You have a semicircle above the $x$-axis defined by:
$$f(x):=\sqrt{16-x^2}$$
Let $O=(0,0)$ be the center of the semicircle $f$. To draw a line tangent to $f$, connect find the midpoint of $OP$, which is $M_{OP}=\left(0,\frac h2\right)$. Now, draw a circle centered at $M_{OP}$ with $r=h/2$. Now we defined the function:
$$g(x):=\frac{1}{2} \left(\sqrt{h^2-4 x^2}+h\right)$$
Now the points where $f(x)=g(x)$ are the points of tangency, for which we have:
$$\left(-\frac{4 \sqrt{h^2-16}}{h},\frac{16}{h}\right),\left(\frac{4 \sqrt{h^2-16}}{h},\frac{16}{h}\right)$$
Now, write the functions for the lines tangent to $f$:
$$h_1(x):=\frac{1}{4} \sqrt{h^2-16} x+h\\
h_2(x):=-\frac{1}{4} \sqrt{h^2-16} x+h$$
Now $h_1$ and $h_2$ intersect the $x$-axis (i.e. their zeroes) at:
$$h_1:\left\{x\to -\frac{4 h}{\sqrt{h^2-16}}\right\}\\
h_2:\left\{x\to \frac{4 h}{\sqrt{h^2-16}}\right\}$$
Solving for the distance between these two points (i.e. the length of the base of the triangle), we get:
$$AB=\frac{8 h}{\sqrt{h^2-16}}$$
The height of $\triangle PAB$ is $h$, therefore the area of $\triangle PAB$ is:
$$A_{\triangle PAB}=\frac12\cdot AB\cdot h=\frac12 \cdot \frac{8 h}{\sqrt{h^2-16}} \cdot h = \frac{4 h^2}{\sqrt{h^2-16}}$$
To minimize $A_{\triangle PAB}$, simply take the derivative and set it to $0$:
$$\left(\frac{4 h^2}{\sqrt{h^2-16}}\right)'=0\\
\frac{4 h \left(h^2-32\right)}{\left(h^2-16\right)^{3/2}}=0\\
4 h ( h^2-32 )=0$$
Therefore, you have the following solutions:
$$\left\{\{h\to 0\},\left\{h\to -4 \sqrt{2}\right\},\left\{h\to 4 \sqrt{2}\right\}\right\}$$
We know that $\angle A=\angle B$ because $PAB$ is isosceles.
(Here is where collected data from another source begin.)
Relaxed structures: C2/m CuAl(001) on Fm-3m LaH2(111)

5 cells of CuAl(001) on 9 of LaH2(111), with [150] along [10-1]; the film is strained by +2.2% and +0.5% in the plane and −0.7% along its normal. The learned potential PET-MAD placed the film on the substrate, for up to three pairs of terminations. DFT then relaxed up to 6 Å on each side of the interface, with the rest of the substrate held and the rest of the film rigid, and the same atoms of each slab alone.

The strained slab of C2/m CuAl(001) alone (75 Al and 75 Cu atoms), relaxed in r2SCAN+rVV10:
150
Lattice="11.9871 0 0 -5.9935 10.3811 0 0 0 28.8" pbc="T T F"
Cu 5.253 1.03 6.924
Cu 2.69 1.333 6.885
Cu 8.849 3.107 6.924
Cu 6.286 3.409 6.885
Cu 0.458 5.183 6.924
Cu -2.105 5.485 6.885
Cu 4.054 7.259 6.924
Cu 1.491 7.561 6.885
Cu -4.337 9.335 6.924
Cu 5.087 9.637 6.885
Al 0.599 0.801 7.88
Al 9.933 1.237 7.937
Al 4.195 2.877 7.88
Al 1.542 3.313 7.937
Al 7.792 4.954 7.88
Al 5.138 5.389 7.937
Al -0.599 7.03 7.88
Al -3.253 7.465 7.937
Al 2.997 9.106 7.88
Al 0.343 9.541 7.937
Al 7.233 1.756 8.29
Al -1.158 3.832 8.29
Al 2.438 5.909 8.29
Al 6.034 7.985 8.29
Al -2.357 10.061 8.29
Cu 2.461 1.73 9.638
Cu 6.057 3.806 9.638
Cu -2.334 5.882 9.638
Cu 1.262 7.958 9.638
Cu 4.858 10.035 9.638
Cu 8.242 0.024 9.684
Cu -0.149 2.1 9.684
Cu 3.447 4.176 9.684
Cu 7.043 6.253 9.684
Cu -1.348 8.329 9.684
Al 1.022 0.063 10.887
Al 9.659 1.727 10.868
Cu 7.139 1.934 10.899
Al 4.618 2.139 10.887
Al 1.268 3.803 10.868
Cu -1.252 4.01 10.899
Al 8.214 4.215 10.887
Al 4.864 5.88 10.868
Cu 2.345 6.087 10.899
Al -0.177 6.291 10.887
Al -3.527 7.956 10.868
Cu 5.941 8.163 10.899
Al 3.42 8.368 10.887
Al 0.07 10.032 10.868
Cu -2.45 10.239 10.899
Cu 8.244 0.036 12.176
Cu 2.466 1.72 12.231
S -9.609 0.988 6.491
S -4.564 3.15 6.491
S -14.653 5.312 6.491
S -12.984 2.039 7.226
S -7.94 4.201 7.226
S -2.895 6.363 7.226
Al -3.009 2.051 7.499
Al -13.098 4.213 7.499
Al -8.053 6.375 7.499
Al -11.16 1.021 8.066
Al -6.115 3.182 8.066
Al -1.071 5.344 8.066
S -6.548 1.006 8.655
S -1.503 3.168 8.655
S -11.592 5.331 8.655
Ag -14.423 2.037 9.273
Ag -9.378 4.199 9.273
Ag -4.334 6.361 9.273
S -10.365 1.914 10.003
S -5.321 4.076 10.002
S -0.276 6.237 10.002
Ag -8.17 0.816 10.584
Ag -3.125 2.978 10.584
Ag -13.214 5.14 10.584
S -3.455 0.637 11.528
S -13.544 2.799 11.528
S -8.5 4.961 11.528
Al -11.572 1.781 11.9
Al -6.528 3.943 11.9
Al -1.483 6.105 11.9
S -6.794 1.803 12.536
S -1.749 3.965 12.536
S -11.838 6.127 12.536
Al -4.972 0.642 13.191
Al -15.061 2.804 13.191
Al -10.016 4.966 13.191
S -0.455 0.665 13.598
S -10.544 2.827 13.598
S -5.499 4.989 13.598
Ag -8.446 1.68 14.447
Ag -3.402 3.842 14.447
Ag -13.491 6.005 14.447
S -4.101 1.482 15.092
S -14.19 3.644 15.092
S -9.145 5.806 15.092
Ag -1.879 0.413 15.673
Ag -11.968 2.575 15.673
Ag -6.924 4.737 15.673
S -12.357 0.249 16.602
S -7.313 2.411 16.602
S -2.268 4.573 16.602
Al -5.339 1.395 16.976
Al -0.294 3.558 16.976
Al -10.383 5.72 16.976
S -0.56 1.417 17.612
S -10.649 3.579 17.612
S -5.605 5.741 17.612
Al -13.872 0.256 18.267
Al -8.827 2.418 18.267
Al -3.783 4.58 18.267
S -9.355 0.279 18.674
S -4.31 2.441 18.674
S -14.399 4.603 18.674
Ag -2.213 1.295 19.523
Ag -12.302 3.457 19.523
Ag -7.257 5.619 19.523
S -13.001 1.096 20.168
S -7.957 3.258 20.168
S -2.912 5.42 20.168
Ag -5.764 2.119 20.717
Ag -0.72 4.281 20.717
Ag -10.809 6.443 20.717
S -1.096 1.988 21.703
S -11.185 4.15 21.703
S -6.141 6.312 21.703
Al -14.245 0.986 22.045
Al -9.2 3.148 22.045
Al -4.156 5.31 22.045
S -9.434 0.984 22.636
S -4.39 3.146 22.636
S -14.479 5.308 22.636
Al -2.566 2.044 23.459
Al -12.655 4.206 23.459
Al -7.611 6.368 23.459
S -13.091 1.978 23.716
S -8.046 4.139 23.716
S -3.002 6.302 23.716
Ag -11.19 0.339 24.244
Ag -6.146 2.501 24.244
Ag -1.101 4.663 24.244
Ag -15.056 2.148 25.021
Ag -10.011 4.31 25.021
Ag -4.967 6.472 25.021
S -7.173 0.632 25.498
S -2.128 2.794 25.498
S -12.217 4.956 25.498

The interface (24 Ag, 24 Al, 120 F, 60 Mg and 48 S atoms), relaxed in r2SCAN+rVV10:
276
Lattice="0 6.4861 0 -15.1333 0 0 0 0 53.76" pbc="T T F"
F -12.109 0.006 7.153
F -9.083 0.006 7.153
F -6.056 0.006 7.153
F -3.029 0.006 7.153
F -0.003 0.006 7.153
Mg -13.622 0.001 8.304
Mg -10.595 0.001 8.304
Mg -7.568 0.001 8.304
Mg -4.542 0.001 8.304
Mg -1.515 0.001 8.304
F -13.618 4.469 8.34
F -10.591 4.469 8.34
F -7.565 4.469 8.34
F -4.538 4.469 8.34
F -1.511 4.469 8.34
F -13.618 2.018 8.352
F -10.592 2.018 8.352
F -7.565 2.018 8.352
F -4.538 2.018 8.352
F -1.512 2.018 8.352
Mg -15.132 3.244 8.559
Mg -12.105 3.244 8.559
Mg -9.078 3.244 8.559
Mg -6.052 3.244 8.559
Mg -3.025 3.244 8.559
F -12.109 6.482 9.71
F -9.082 6.482 9.71
F -6.055 6.482 9.71
F -3.029 6.482 9.71
F -0.002 6.482 9.71
F -12.107 3.248 10.466
F -9.08 3.248 10.466
F -6.053 3.248 10.466
F -3.027 3.248 10.466
F 0 3.248 10.466
Mg -12.106 0 11.683
Mg -9.08 0 11.683
Mg -6.053 0 11.683
Mg -3.026 0 11.683
Mg 0 0 11.683
F -13.62 1.288 11.715
F -10.593 1.288 11.715
F -7.566 1.288 11.715
F -4.54 1.288 11.715
F -1.513 1.288 11.715
F -13.619 5.201 11.721
F -10.593 5.201 11.721
F -7.566 5.201 11.721
F -4.539 5.201 11.721
F -1.513 5.201 11.721
Mg -13.62 3.245 11.763
Mg -10.593 3.245 11.763
Mg -7.567 3.245 11.763
Mg -4.54 3.245 11.763
Mg -1.513 3.245 11.763
F -12.107 3.243 13.014
F -9.08 3.243 13.014
F -6.053 3.243 13.014
F -3.027 3.243 13.014
F 0 3.243 13.014
F -12.107 0 13.697
F -9.08 0 13.697
F -6.053 0 13.697
F -3.027 0 13.697
F 0 0 13.697
Mg -13.62 0 14.977
Mg -10.593 0 14.977
Mg -7.567 0 14.977
Mg -4.54 0 14.977
Mg -1.513 0 14.977
F -13.62 1.963 14.977
F -10.593 1.963 14.977
F -7.567 1.963 14.977
F -4.54 1.963 14.977
F -1.513 1.963 14.977
Mg -12.107 3.243 14.977
Mg -9.08 3.243 14.977
Mg -6.053 3.243 14.977
Mg -3.027 3.243 14.977
Mg 0 3.243 14.977
F -13.62 4.523 14.977
F -10.593 4.523 14.977
F -7.567 4.523 14.977
F -4.54 4.523 14.977
F -1.513 4.523 14.977
F -12.107 0 16.256
F -9.08 0 16.256
F -6.053 0 16.256
F -3.027 0 16.256
F 0 0 16.256
F -12.107 3.243 16.94
F -9.08 3.243 16.94
F -6.053 3.243 16.94
F -3.027 3.243 16.94
F 0 3.243 16.94
Mg -12.107 0 18.22
Mg -9.08 0 18.22
Mg -6.053 0 18.22
Mg -3.027 0 18.22
Mg 0 0 18.22
F -13.62 1.28 18.22
F -10.593 1.28 18.22
F -7.567 1.28 18.22
F -4.54 1.28 18.22
F -1.513 1.28 18.22
Mg -13.62 3.243 18.22
Mg -10.593 3.243 18.22
Mg -7.567 3.243 18.22
Mg -4.54 3.243 18.22
Mg -1.513 3.243 18.22
F -13.62 5.206 18.22
F -10.593 5.206 18.22
F -7.567 5.206 18.22
F -4.54 5.206 18.22
F -1.513 5.206 18.22
F -12.107 3.243 19.5
F -9.08 3.243 19.5
F -6.053 3.243 19.5
F -3.027 3.243 19.5
F 0 3.243 19.5
F -12.107 0 20.183
F -9.08 0 20.183
F -6.053 0 20.183
F -3.027 0 20.183
F 0 0 20.183
Mg -13.621 0.005 21.432
Mg -4.528 0.008 21.466
Mg -1.527 0.009 21.474
F -13.62 1.962 21.453
F -10.592 1.957 21.466
F -7.567 1.958 21.46
F -4.537 1.965 21.457
F -1.513 1.967 21.468
Mg -15.131 3.25 21.483
Mg -12.107 3.242 21.491
Mg -9.076 3.235 21.495
Mg -6.052 3.241 21.498
Mg -3.03 3.249 21.492
F -13.614 4.532 21.465
F -10.584 4.524 21.486
F -7.571 4.525 21.485
F -4.545 4.533 21.48
F -1.516 4.536 21.477
Mg -10.582 6.484 21.462
Mg -7.574 6.485 21.457
F -15.12 0.018 22.732
F -6.057 0.017 22.72
F -12.11 6.484 22.731
F -9.082 0.02 22.787
F -3.029 0.029 22.798
F -12.107 3.212 23.448
F -15.12 3.26 23.439
F -9.063 3.186 23.471
F -6.057 3.196 23.47
F -3.041 3.249 23.451
Mg -0.005 0.056 24.648
Mg -6.046 6.448 24.629
Mg -12.101 6.459 24.644
F -7.537 5.171 24.675
Mg -3.049 0.048 24.824
F -13.598 1.265 24.786
F -4.596 1.263 24.784
F -1.494 1.305 24.833
Mg -10.562 3.193 24.794
Mg -7.547 3.19 24.84
Mg -4.552 3.249 24.841
Mg -1.524 3.319 24.772
F -10.579 5.2 24.764
F -4.556 5.237 24.766
F -13.635 5.286 24.843
F -1.51 5.311 24.777
Mg -9.057 6.412 24.776
F -10.607 1.182 24.892
F -7.535 1.178 24.876
Mg -13.644 3.263 24.85
F -12.056 3.397 25.929
F -9.067 2.987 26.025
F -3.021 3.32 25.986
F -0.062 3.395 25.969
F -6.055 3.275 26.055
S -3.268 0.081 27.52
S -8.445 5.512 27.591
Ag -8.604 1.505 27.909
Ag -2.178 2.182 27.935
S -13.583 1.896 27.959
Ag -12.663 4.122 28.137
Ag -6.441 4.2 28.416
Ag -1.158 6.133 28.758
Ag -11.328 1.758 28.985
S -6.252 1.662 29.202
S -11.504 5.751 29.41
Al -4.345 0.451 29.476
S -1.18 3.667 29.498
Al -9.351 5.037 29.546
Al -14.481 2.358 29.902
S -9.445 2.801 30.137
S -4.688 4.831 30.252
S -14.879 0.287 30.705
Al -7.683 1.526 30.924
Al -2.875 3.668 30.997
Al -12.983 5.643 31.13
S -3.482 1.532 31.299
S -8.41 5.94 31.379
S -13.346 3.472 31.529
Ag -11.081 2.462 32.116
Ag -6.296 4.722 32.218
Ag -1.602 0.475 32.479
S -12.056 0.166 32.906
S -7.012 2.328 32.906
S -1.967 4.49 32.906
Ag -4.79 1.259 33.487
Ag -14.879 3.421 33.487
Ag -9.834 5.583 33.487
S -0.135 1.096 34.415
S -10.223 3.258 34.415
S -5.179 5.42 34.415
Al -13.294 0.08 34.79
Al -8.249 2.242 34.79
Al -3.205 4.404 34.79
S -8.515 0.101 35.426
S -3.471 2.263 35.426
S -13.56 4.425 35.426
Al -1.649 1.102 36.081
Al -11.738 3.264 36.081
Al -6.693 5.426 36.081
S -12.265 1.125 36.487
S -7.221 3.288 36.487
S -2.176 5.45 36.487
Ag -5.123 2.141 37.337
Ag -0.079 4.303 37.337
Ag -10.168 6.465 37.337
S -0.778 1.942 37.982
S -10.867 4.104 37.982
S -5.823 6.266 37.982
Ag -13.69 0.873 38.563
Ag -8.645 3.035 38.563
Ag -3.601 5.197 38.563
S -9.035 0.71 39.492
S -3.99 2.872 39.492
S -14.079 5.034 39.492
Al -2.016 1.856 39.866
Al -12.105 4.018 39.866
Al -7.06 6.18 39.866
S -12.371 1.877 40.502
S -7.326 4.039 40.502
S -2.282 6.201 40.502
Al -10.549 0.716 41.157
Al -5.504 2.879 41.157
Al -0.46 5.04 41.157
S -6.032 0.74 41.564
S -0.988 2.901 41.564
S -11.076 5.064 41.564
Ag -14.046 1.734 42.429
Ag -9.001 3.896 42.429
Ag -3.957 6.058 42.429
S -9.706 1.545 43.07
S -4.662 3.708 43.07
S -14.75 5.87 43.07
Ag -7.387 0.719 43.687
Ag -2.343 2.881 43.687
Ag -12.432 5.043 43.687
S -2.739 0.473 44.459
S -12.828 2.635 44.459
S -7.783 4.797 44.459
Al -10.906 1.482 45.013
Al -5.862 3.644 45.013
Al -0.817 5.806 45.013
Al -4.605 0.138 45.577
Al -14.694 2.3 45.577
Al -9.65 4.462 45.577
S -6.251 1.574 45.781
S -1.207 3.736 45.781
S -11.296 5.898 45.781
S -14.897 0.423 46.609
S -9.853 2.586 46.609
S -4.808 4.747 46.609

The strained slab of I-42d AgAlS2(101) alone (24 Ag, 24 Al and 48 S atoms), relaxed in r2SCAN+rVV10:
96
Lattice="0 6.4861 0 -15.1333 0 0 0 0 33.6" pbc="T T F"
S -3.477 0.252 7.281
S -13.566 2.415 7.281
S -8.522 4.576 7.282
Ag -7.443 0.126 7.718
Ag -2.398 2.288 7.718
Ag -12.486 4.451 7.718
Ag -11.425 1.91 8.439
Ag -6.382 4.071 8.439
Ag -1.337 6.234 8.44
S -6.274 1.611 9.127
S -1.23 3.773 9.127
S -11.318 5.936 9.127
Al -4.313 0.431 9.33
Al -14.401 2.593 9.329
Al -9.357 4.755 9.33
S -14.72 0.471 10.069
S -9.677 2.633 10.07
S -4.632 4.795 10.069
Al -7.862 1.456 10.741
Al -2.817 3.617 10.741
Al -12.906 5.78 10.74
S -3.353 1.477 11.111
S -13.442 3.64 11.111
S -8.397 5.801 11.111
Ag -1.244 0.38 11.981
Ag -11.334 2.543 11.982
Ag -6.288 4.704 11.982
S -12.047 0.163 12.625
S -7.003 2.325 12.625
S -1.958 4.487 12.625
Ag -4.781 1.255 13.206
Ag -14.87 3.417 13.206
Ag -9.825 5.579 13.206
S -0.126 1.092 14.135
S -10.215 3.254 14.135
S -5.17 5.416 14.135
Al -13.285 0.076 14.51
Al -8.24 2.238 14.51
Al -3.196 4.4 14.51
S -8.506 0.097 15.145
S -3.462 2.259 15.145
S -13.551 4.421 15.145
Al -1.64 1.099 15.8
Al -11.729 3.261 15.8
Al -6.684 5.423 15.8
S -12.256 1.122 16.207
S -7.212 3.284 16.207
S -2.167 5.446 16.207
Ag -5.115 2.137 17.057
Ag -0.07 4.299 17.057
Ag -10.159 6.461 17.057
S -0.769 1.939 17.702
S -10.858 4.101 17.702
S -5.814 6.263 17.702
Ag -13.681 0.869 18.283
Ag -8.636 3.031 18.283
Ag -3.592 5.193 18.283
S -9.026 0.706 19.212
S -3.981 2.868 19.212
S -14.07 5.03 19.212
Al -2.007 1.852 19.586
Al -12.096 4.014 19.586
Al -7.052 6.176 19.586
S -12.362 1.874 20.222
S -7.317 4.035 20.222
S -2.273 6.198 20.222
Al -10.54 0.713 20.877
Al -5.495 2.875 20.877
Al -0.451 5.037 20.877
S -6.023 0.736 21.284
S -0.979 2.898 21.284
S -11.067 5.06 21.284
Ag -14.037 1.73 22.149
Ag -8.992 3.892 22.149
Ag -3.948 6.054 22.149
S -9.697 1.542 22.79
S -4.653 3.704 22.79
S -14.741 5.866 22.79
Ag -7.378 0.715 23.407
Ag -2.334 2.877 23.407
Ag -12.423 5.039 23.407
S -2.73 0.47 24.178
S -12.819 2.632 24.178
S -7.774 4.794 24.178
Al -10.897 1.478 24.733
Al -5.853 3.64 24.733
Al -0.808 5.802 24.733
Al -4.596 0.135 25.297
Al -14.685 2.297 25.297
Al -9.641 4.459 25.297
S -6.242 1.57 25.5
S -1.198 3.732 25.5
S -11.287 5.894 25.5
S -14.888 0.42 26.329
S -9.844 2.582 26.329
S -4.799 4.744 26.329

Then angle $A$ is $\arctan m_1$, where $m_1$ is the slope of the line passing through $P$ and $A$. Therefore:
$$\angle A=\arctan \left(\frac{\sqrt{h^2-16}}{4}\right)$$
Since we have $h=\pm4\sqrt2$ as a solution, then:
$$\angle A=\arctan-1=\frac\pi4 \iff \bbox[10px, border:2px black solid]{\therefore P=\frac\pi2}$$